# TASK ITEM:
Please answer these questions from the text on the Veil Nebula below.
(a) Who submitted the image?
(b) How long ago did the source supernova explode?
(c) Which camera was used for the 6 panels of 3nm Narrow Band images?

PAGE EXCERPT START

This amazing image was submitted by Jon Talbot. We are honored and happy to share this with the Stellarvue family. To "Own the Night" Jon used his 152mm Stellarvue triplet apo refractor.
The Veil Nebula is a cloud of heated and ionized gas and dust in the constellation Cygnus. It constitutes the visible portions of the Cygnus Loop (radio source W78, or Sharpless 103), a large but relatively faint supernova remnant. The source supernova exploded some 5,000 to 8,000 years ago, and the remnants have since expanded to cover an area roughly 3 degrees in diameter (about 6 times the diameter, or 36 times the area, of the full moon). The distance to the nebula is not precisely known, but Far Ultraviolet Spectroscopic Explorer (FUSE) data supports a distance of about 1,470 light-years.[2]
This image is a mosaic of 4 panels in LRGB taken with a SBIG STL full frame camera and 6 panels of 3nm Narrow Band images taken with a QSI 583 camera on a Stellarvue SVS130 f5 refractor.

PAGE EXCERPT END
AVAILABLE DATA START

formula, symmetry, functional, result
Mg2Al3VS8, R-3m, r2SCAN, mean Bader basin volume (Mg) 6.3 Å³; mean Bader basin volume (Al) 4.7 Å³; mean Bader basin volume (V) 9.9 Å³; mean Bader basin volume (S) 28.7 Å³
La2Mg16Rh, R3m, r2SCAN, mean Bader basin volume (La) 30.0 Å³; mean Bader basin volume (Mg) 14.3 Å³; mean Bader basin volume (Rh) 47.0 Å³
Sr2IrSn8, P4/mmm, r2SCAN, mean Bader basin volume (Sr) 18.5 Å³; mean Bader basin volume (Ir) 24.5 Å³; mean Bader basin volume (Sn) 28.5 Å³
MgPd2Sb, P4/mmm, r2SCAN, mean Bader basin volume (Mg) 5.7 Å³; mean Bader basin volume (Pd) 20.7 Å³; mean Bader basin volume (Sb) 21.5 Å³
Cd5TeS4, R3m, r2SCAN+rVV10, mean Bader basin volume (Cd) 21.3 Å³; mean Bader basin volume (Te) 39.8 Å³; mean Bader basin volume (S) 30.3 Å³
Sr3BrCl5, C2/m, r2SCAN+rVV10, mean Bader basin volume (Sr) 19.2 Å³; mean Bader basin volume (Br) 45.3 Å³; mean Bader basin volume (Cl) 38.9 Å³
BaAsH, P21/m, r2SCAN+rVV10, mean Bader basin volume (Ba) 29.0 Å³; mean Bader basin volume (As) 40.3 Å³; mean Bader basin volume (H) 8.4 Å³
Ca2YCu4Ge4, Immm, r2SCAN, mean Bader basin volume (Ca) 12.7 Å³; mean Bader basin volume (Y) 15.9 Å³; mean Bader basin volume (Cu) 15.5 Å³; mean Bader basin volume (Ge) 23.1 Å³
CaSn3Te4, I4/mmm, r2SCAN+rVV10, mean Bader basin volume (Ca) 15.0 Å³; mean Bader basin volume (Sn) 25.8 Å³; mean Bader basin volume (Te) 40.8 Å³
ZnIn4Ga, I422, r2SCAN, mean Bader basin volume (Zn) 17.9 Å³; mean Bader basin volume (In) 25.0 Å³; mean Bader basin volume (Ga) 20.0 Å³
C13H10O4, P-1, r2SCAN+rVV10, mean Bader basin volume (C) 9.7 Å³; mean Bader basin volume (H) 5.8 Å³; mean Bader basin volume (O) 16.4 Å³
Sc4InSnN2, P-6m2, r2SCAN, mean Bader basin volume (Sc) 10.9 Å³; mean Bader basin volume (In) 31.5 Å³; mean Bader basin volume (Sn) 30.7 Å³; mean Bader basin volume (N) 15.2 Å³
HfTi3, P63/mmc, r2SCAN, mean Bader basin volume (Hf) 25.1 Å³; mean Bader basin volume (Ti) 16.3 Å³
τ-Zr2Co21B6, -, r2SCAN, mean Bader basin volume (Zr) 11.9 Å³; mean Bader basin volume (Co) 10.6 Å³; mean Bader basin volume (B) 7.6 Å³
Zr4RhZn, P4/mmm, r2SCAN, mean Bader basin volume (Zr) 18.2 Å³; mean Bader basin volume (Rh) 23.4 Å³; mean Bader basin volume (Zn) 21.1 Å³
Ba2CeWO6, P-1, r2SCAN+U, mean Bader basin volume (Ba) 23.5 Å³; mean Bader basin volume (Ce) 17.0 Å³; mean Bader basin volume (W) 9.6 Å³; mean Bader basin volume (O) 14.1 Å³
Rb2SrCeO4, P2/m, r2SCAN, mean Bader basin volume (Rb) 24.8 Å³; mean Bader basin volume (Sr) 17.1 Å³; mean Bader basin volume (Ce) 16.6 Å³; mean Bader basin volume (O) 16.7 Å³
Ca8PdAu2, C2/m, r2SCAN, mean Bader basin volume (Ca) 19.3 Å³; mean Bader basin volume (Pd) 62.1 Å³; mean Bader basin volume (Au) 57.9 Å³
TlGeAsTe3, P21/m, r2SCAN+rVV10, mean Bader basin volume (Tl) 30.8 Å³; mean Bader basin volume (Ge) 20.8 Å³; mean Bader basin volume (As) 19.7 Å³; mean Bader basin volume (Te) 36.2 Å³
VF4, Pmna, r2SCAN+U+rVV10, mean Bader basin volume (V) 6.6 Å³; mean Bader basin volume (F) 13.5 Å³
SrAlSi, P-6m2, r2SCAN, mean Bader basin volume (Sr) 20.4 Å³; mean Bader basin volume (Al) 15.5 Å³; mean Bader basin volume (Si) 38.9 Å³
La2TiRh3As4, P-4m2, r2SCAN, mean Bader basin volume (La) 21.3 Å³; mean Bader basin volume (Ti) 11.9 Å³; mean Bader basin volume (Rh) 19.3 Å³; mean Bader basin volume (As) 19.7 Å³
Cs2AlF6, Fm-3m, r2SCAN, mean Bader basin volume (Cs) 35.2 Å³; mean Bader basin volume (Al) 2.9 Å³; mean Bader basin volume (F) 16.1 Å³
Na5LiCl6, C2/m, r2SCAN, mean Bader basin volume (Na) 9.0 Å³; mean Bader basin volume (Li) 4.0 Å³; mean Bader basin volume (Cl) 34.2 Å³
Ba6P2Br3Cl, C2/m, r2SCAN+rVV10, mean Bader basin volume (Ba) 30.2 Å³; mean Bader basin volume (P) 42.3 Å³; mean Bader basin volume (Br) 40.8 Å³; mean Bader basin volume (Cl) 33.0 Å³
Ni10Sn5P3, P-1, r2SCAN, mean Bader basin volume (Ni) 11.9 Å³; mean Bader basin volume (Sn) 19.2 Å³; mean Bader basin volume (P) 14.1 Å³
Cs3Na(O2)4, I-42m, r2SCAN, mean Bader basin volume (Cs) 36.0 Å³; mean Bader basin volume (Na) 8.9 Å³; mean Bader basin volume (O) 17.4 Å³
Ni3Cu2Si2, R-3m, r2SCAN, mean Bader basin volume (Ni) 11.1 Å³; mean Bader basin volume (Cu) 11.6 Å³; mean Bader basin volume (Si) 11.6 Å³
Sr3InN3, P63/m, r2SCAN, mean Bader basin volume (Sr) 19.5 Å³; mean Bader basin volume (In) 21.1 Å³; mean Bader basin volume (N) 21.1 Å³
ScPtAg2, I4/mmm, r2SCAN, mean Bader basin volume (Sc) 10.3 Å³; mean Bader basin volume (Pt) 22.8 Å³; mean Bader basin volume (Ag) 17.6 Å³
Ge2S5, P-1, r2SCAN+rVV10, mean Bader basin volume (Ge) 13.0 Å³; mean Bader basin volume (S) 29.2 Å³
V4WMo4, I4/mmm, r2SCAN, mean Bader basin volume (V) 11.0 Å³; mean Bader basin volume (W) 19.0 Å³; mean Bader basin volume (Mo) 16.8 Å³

AVAILABLE DATA END
AVAILABLE DATA START

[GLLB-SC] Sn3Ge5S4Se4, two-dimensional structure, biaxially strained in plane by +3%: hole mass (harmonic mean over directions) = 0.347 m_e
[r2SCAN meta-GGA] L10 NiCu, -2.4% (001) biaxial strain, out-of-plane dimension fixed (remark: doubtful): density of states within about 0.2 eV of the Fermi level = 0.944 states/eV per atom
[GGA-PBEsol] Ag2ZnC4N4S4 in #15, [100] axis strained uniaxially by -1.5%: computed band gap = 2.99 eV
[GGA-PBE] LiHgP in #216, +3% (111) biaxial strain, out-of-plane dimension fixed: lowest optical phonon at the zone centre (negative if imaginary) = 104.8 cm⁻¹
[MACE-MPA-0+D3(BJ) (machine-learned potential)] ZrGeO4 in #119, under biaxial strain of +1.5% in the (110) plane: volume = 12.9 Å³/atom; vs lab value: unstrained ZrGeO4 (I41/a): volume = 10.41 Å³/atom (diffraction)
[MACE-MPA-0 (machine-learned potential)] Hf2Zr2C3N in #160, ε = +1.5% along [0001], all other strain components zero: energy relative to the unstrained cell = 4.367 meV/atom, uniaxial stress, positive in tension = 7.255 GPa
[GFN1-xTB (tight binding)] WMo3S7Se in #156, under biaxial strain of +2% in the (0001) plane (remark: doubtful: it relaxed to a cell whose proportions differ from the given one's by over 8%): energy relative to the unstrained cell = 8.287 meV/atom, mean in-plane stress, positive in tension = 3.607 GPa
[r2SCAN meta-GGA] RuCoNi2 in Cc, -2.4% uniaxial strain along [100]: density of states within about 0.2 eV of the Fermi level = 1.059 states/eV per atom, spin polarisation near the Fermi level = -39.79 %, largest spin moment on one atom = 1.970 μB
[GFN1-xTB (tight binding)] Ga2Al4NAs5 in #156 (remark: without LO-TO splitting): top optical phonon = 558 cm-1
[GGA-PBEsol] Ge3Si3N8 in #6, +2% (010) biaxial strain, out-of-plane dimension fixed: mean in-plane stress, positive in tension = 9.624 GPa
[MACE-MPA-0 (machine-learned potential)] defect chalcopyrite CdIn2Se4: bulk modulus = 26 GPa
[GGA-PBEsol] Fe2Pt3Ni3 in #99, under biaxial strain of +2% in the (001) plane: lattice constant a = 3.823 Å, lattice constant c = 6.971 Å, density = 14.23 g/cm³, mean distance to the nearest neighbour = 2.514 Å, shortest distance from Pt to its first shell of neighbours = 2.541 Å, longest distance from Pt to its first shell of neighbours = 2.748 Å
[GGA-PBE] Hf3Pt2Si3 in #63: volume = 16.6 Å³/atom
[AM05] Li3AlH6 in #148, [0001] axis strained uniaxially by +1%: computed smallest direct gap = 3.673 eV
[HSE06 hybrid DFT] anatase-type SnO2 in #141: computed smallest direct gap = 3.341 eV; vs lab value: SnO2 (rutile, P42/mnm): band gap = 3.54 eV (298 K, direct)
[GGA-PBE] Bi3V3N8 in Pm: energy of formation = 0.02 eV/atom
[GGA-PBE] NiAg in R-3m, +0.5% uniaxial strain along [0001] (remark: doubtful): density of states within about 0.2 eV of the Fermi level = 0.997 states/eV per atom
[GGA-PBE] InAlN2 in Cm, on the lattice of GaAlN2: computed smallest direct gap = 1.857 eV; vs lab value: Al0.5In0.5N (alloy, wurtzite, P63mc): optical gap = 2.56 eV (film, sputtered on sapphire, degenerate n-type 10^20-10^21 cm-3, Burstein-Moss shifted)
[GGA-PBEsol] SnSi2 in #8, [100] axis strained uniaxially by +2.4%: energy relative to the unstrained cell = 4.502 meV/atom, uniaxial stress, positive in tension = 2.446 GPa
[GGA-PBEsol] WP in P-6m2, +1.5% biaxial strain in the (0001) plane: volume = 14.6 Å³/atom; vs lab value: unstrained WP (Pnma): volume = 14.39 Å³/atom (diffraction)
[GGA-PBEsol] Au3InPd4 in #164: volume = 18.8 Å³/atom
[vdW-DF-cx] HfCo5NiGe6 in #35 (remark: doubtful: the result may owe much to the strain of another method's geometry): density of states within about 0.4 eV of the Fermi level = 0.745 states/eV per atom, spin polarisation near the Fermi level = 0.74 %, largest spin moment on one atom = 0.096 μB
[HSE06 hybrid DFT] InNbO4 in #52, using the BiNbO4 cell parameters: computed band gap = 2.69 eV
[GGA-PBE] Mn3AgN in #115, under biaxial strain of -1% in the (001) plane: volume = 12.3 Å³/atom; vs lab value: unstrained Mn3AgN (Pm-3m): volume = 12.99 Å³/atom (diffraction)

AVAILABLE DATA END

# ANSWER SPACE:
(a) Jon Talbot.
(b) Some 5,000 to 8,000 years ago.
(c) A QSI 583 camera.